While there are very good cyclical arguments for an infrastructure boost in many countries, the question is whether this will generate enough growth to bring the finances back into balance in the long run. The average OECD country hasn't been in primary surplus (the balance of receipts over payments, before interest payments) since 2001, even though there was a boom in the mid-2000s. Ann Pettifor, an economist, argued that it is possible
by replacing low-paid insecure employment with full-skilled well-paid employment, government would expand tax take and could cut taxes
That certainly would be an outcome everyone would favour but it is not so easily done. Educating the workforce takes time, especially if you have to start at the school level. And it may be that the new industries in technology create a small number of well-paid high-skilled jobs, leaving the rest to low-paid service jobs.
The fundamental problem is that OECD populations are getting older, which implies a steady increase in spending on health and pensions. That will make it very hard to bring overall spending down. Meanwhile the proportion of the population that is of working age is set to decline—not good for tax revenues. Governments could raise taxes but we live in an era of mobile people and companies. Indeed, it is probably no coincidence that British tax receipts started to fall from the 1980s onwards, when capital markets were liberalised. The top 1% of Britons pay 27% of all income tax receipts. Many of these people can go elsewhere—indeed quite a few of them are Europeans escaping high taxes in their own countries. Governments are competing to reduce corporation tax rates to attract multinationals. And as we have seen, there is no political will to raise taxes. This suggests there is a structural problem.
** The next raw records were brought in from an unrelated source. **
Computed values

Compound & Symmetry & Functional & Bulk modulus K [GPa] \\
\hline
Li3LuAs2 & P-3m1 & DFT (PBEsol) & 59 \\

Within r2SCAN+D3(BJ)-ATM, the (100) facet of SrLaGaO4 (strontium lanthanum gallate) (#107) (5.8 Å thick film) (remark: doubtful: it includes the strain energy of another functional's geometry) is found to have a γ_surf of 1.5 J/m².
The (100) facet of ScHf2Zn9 intermetallic (#12) (8.4 Å thick film) was studied in DFT (r2SCAN), where its γ_surf equals 1.6 J/m².
The (100) surface of LaIr2GeP (P4/nmm) (8.3 Å film) was studied in hybrid DFT (HSE06) (remark: doubtful: it includes the strain energy of another functional's geometry), where its γ_surf equals 1.2 J/m².
The (110) surface of K2Li2SnTe4 (Fmm2) (4.3 Å film) was studied in hybrid DFT (HSE06) (remark: doubtful: it includes the strain energy of another functional's geometry), where its γ_surf equals 0.2 J/m².
The (110) facet of Sc4Zr5 intermetallic (#139) (20.2 Å thick film) was studied in hybrid DFT (HSE06) (remark: doubtful: it includes the strain energy of another functional's geometry), where its γ_surf equals 1.1 J/m².
Within HSEsol, the (010) facet of lanthanum gold bromide La4AuBr5 (#12) (8.1 Å thick film) (remark: doubtful: it includes the strain energy of another functional's geometry) is found to have a γ_surf of 0.6 J/m².
Within PET-OMAD-S (machine-learned potential), the (001) facet of barium tin telluride Ba2SnTe3 (#15) (18.1 Å thick film) is found to have a γ_surf of 0.3 J/m².
The (110) facet of cadmium zinc sulfide CdZnS2 (#122) (7.9 Å thick film) was studied in hybrid DFT (HSE06), where its γ_surf equals 0.4 J/m².
Within OFR2, the (100) facet of yttrium nickel antimonide YNi2Sb2 (#129) (8.7 Å thick film) (remark: doubtful: it includes the strain energy of another functional's geometry) is found to have a γ_surf of 0.8 J/m².
Within HISS, the (101) surface of Sr3Ti2O6 (I4/mmm) (11.5 Å film) (remark: doubtful: it includes the strain energy of another functional's geometry) is found to have a γ_surf of 1.0 J/m².
The (110) facet of LaYAgZn intermetallic (#216) (12.9 Å thick film) was studied in MACE-MPA-0 (machine-learned potential), where its γ_surf equals 0.8 J/m².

At the moment, the problem is not hitting home because of low rates. But imagine if today's debt levels were accompanied by 2000's yield levels; then interest payments would be 4.5% of GDP, more than double today's levels. And that of course would only make the financing problems even harder.
If as I suspect, government cannot raise the taxes needed to finance the spending their voters want, then we are in for permanent central bank intervention in the economy, with very low real rates. The big test is whether governments with a structural deficit can finance themselves cheaply—even with central bank help—over the long run.